№57 — Amsterdam

Robert Maier
What’s new, Rob?
Published in
3 min readNov 5, 2018
The Rijksmuseum with the Amsterdam sign in front

When people go to Amsterdam, they go there to party, to drink, and to have a good time. While nothing wrong with that, my Amsterdam experience was slightly different, yet not bad at all. As I quickly learned, there is a completely different side to the city that is widely known for it’s opportunities to have a great party.

Before coming to Amsterdam, I spent a few days on a training for new senior consultants in the middle of nowhere, The Netherlands. Since the training was also designed to reward us for our promotion, propensity to drink was high and workload was comfortable. Therefore, I did not really need to have a full weekend of partying in Amsterdam — the city has so much more to offer anyway.

As it was my first time to Amsterdam, I still took the time to walk around the inner city, visit the flower market and enjoyed the view from the A’dam tower.
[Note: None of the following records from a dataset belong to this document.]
N 7.431 4.264 8.834
N 10.379 4.261 8.842
N 5.951 6.845 8.82
N 8.907 6.833 8.833
N 11.868 6.847 8.831
Be 7.235 0.736 9.545
Be 4.454 0.836 9.518
Be 2.949 3.411 9.519
Be 5.954 3.408 9.517
Be 8.91 3.638 9.547
Be 4.448 6.013 9.517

However, right after lunchtime we joined Amsterdam Underground Tours. This was not your typical upbeat city tour but a rather dark, behind-the-scenes one. A woman, who has been — according to her — “addicted to every drug you can be”, spent time in prison, worked as a prostitute, was raped and nearly killed showed us the dark side of the party business.

After this rather sobering experience, we escaped the crowd that was getting more drunk by the hour — Germany was playing the Netherlands in Amsterdam that night and lost — and headed towards the Foodhallen, a concept that I love wherever I encounter it. Nothing beats an industrial structure with a central bar and different food outlets serving creative and tasty food. Paired with some beers, this lifted our spirits before going on to the next heavy attraction.
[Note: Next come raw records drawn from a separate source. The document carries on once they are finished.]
Relaxed point defects in Lu2Si2O7 (C2/m)

Each is one defect in a periodic cell, named by the atoms that it adds and removes. Nearby atoms may have rearranged, and its site needn't be the most stable one. Unless it was free, the lattice is the bulk crystal's, which may come from another functional.

O in place of one Si atom (Lu12O43Si11, charge -3, atomic moments summing to 0.9 μB), loosely relaxed in r2SCAN:
66
Lattice="1.9682 0 -9.2475 0.9841 -8.8304 -4.6237 -10.1368 -4.4152 0.0133" pbc="T T T"
O -2.429 -10.092 -12.834
O -5.481 -11.417 -12.616
O 0.245 -8.837 -12.507
Si -2.735 -8.756 -11.945
O -4.326 -8.624 -11.637
Si -5.875 -8.743 -11.149
O -7.756 -12.381 -10.978
Si 0.904 -8.581 -11.025
O 1.42 -4.401 -10.569
O -2.029 -8.809 -10.498
O -6.243 -7.394 -10.318
O 0.142 -7.325 -10.28
O -2.837 -5.73 -10.272
O -6.103 -10.016 -10.187
Lu 1.948 -6.258 -9.467
Lu -4.802 -11.602 -9.41
Lu -4.89 -6.031 -9.235
Lu 1.942 -2.774 -9.182
Lu -1.401 -1.688 -9.168
Lu -1.575 -7.054 -9.094
O -6.998 -5.28 -8.776
O -6.788 -11.902 -8.274
O -3.417 -10.218 -8.223
O -3.606 -7.558 -8.205
O -0.077 -5.764 -8.183
O -0.074 -3.097 -8.142
O -7.671 -8.94 -7.969
O -4.183 -4.406 -8.044
O -0.947 -8.79 -7.865
O -6.666 -6.274 -7.795
Si -3.774 -8.914 -7.31
Si -0.435 -4.459 -7.263
O -2.004 -4.469 -6.897
O -5.313 -9.057 -6.81
Si -6.923 -8.958 -6.541
Si -0.063 -8.88 -6.508
Si -3.753 -4.44 -6.457
O -5.557 -4.481 -5.964
O -2.908 -8.852 -5.927
O 0.43 -4.447 -5.882
O -7.283 -10.296 -5.699
O -7.149 -7.634 -5.6
O -0.293 -7.571 -5.568
O -3.641 -5.881 -5.639
O -3.652 -2.999 -5.639
O -0.307 -1.162 -5.556
Lu -5.722 -6.124 -4.701
Lu 0.989 -2.72 -4.67
Lu -5.77 -11.517 -4.611
Lu -2.318 -7.157 -4.601
Lu -2.383 -1.635 -4.616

At precisely 19:15, we were allowed to enter the Anne Frank Haus. Together with a large crowd, we were told the story of Anne Frank, her family and how she hid for a long time in Nazi-occupied Amsterdam during World War II. I haven’t read her diary in school but it was still a place worth visiting.

After two such mentally exhausting experiences in one day, Silia and I both decided to skip the obligatory Van Gogh and Rijksmuseum visit — I do not know much about art anyway — as well as the Heineken Experience. I will definitely come back to Amsterdam some time and by then I hopefully have developed a remote interest in classical paintings or at least am better at faking it.

We flew directly from Vienna to Amsterdam with Austrian Airlines, a short flight for a relatively acceptable price. In Amsterdam, we stayed at the Hyatt Regency, a very nice hotel a few minutes walking distance away from the city center. If you want to spend some money and you’re sick of a hostel bed, I can recommend it.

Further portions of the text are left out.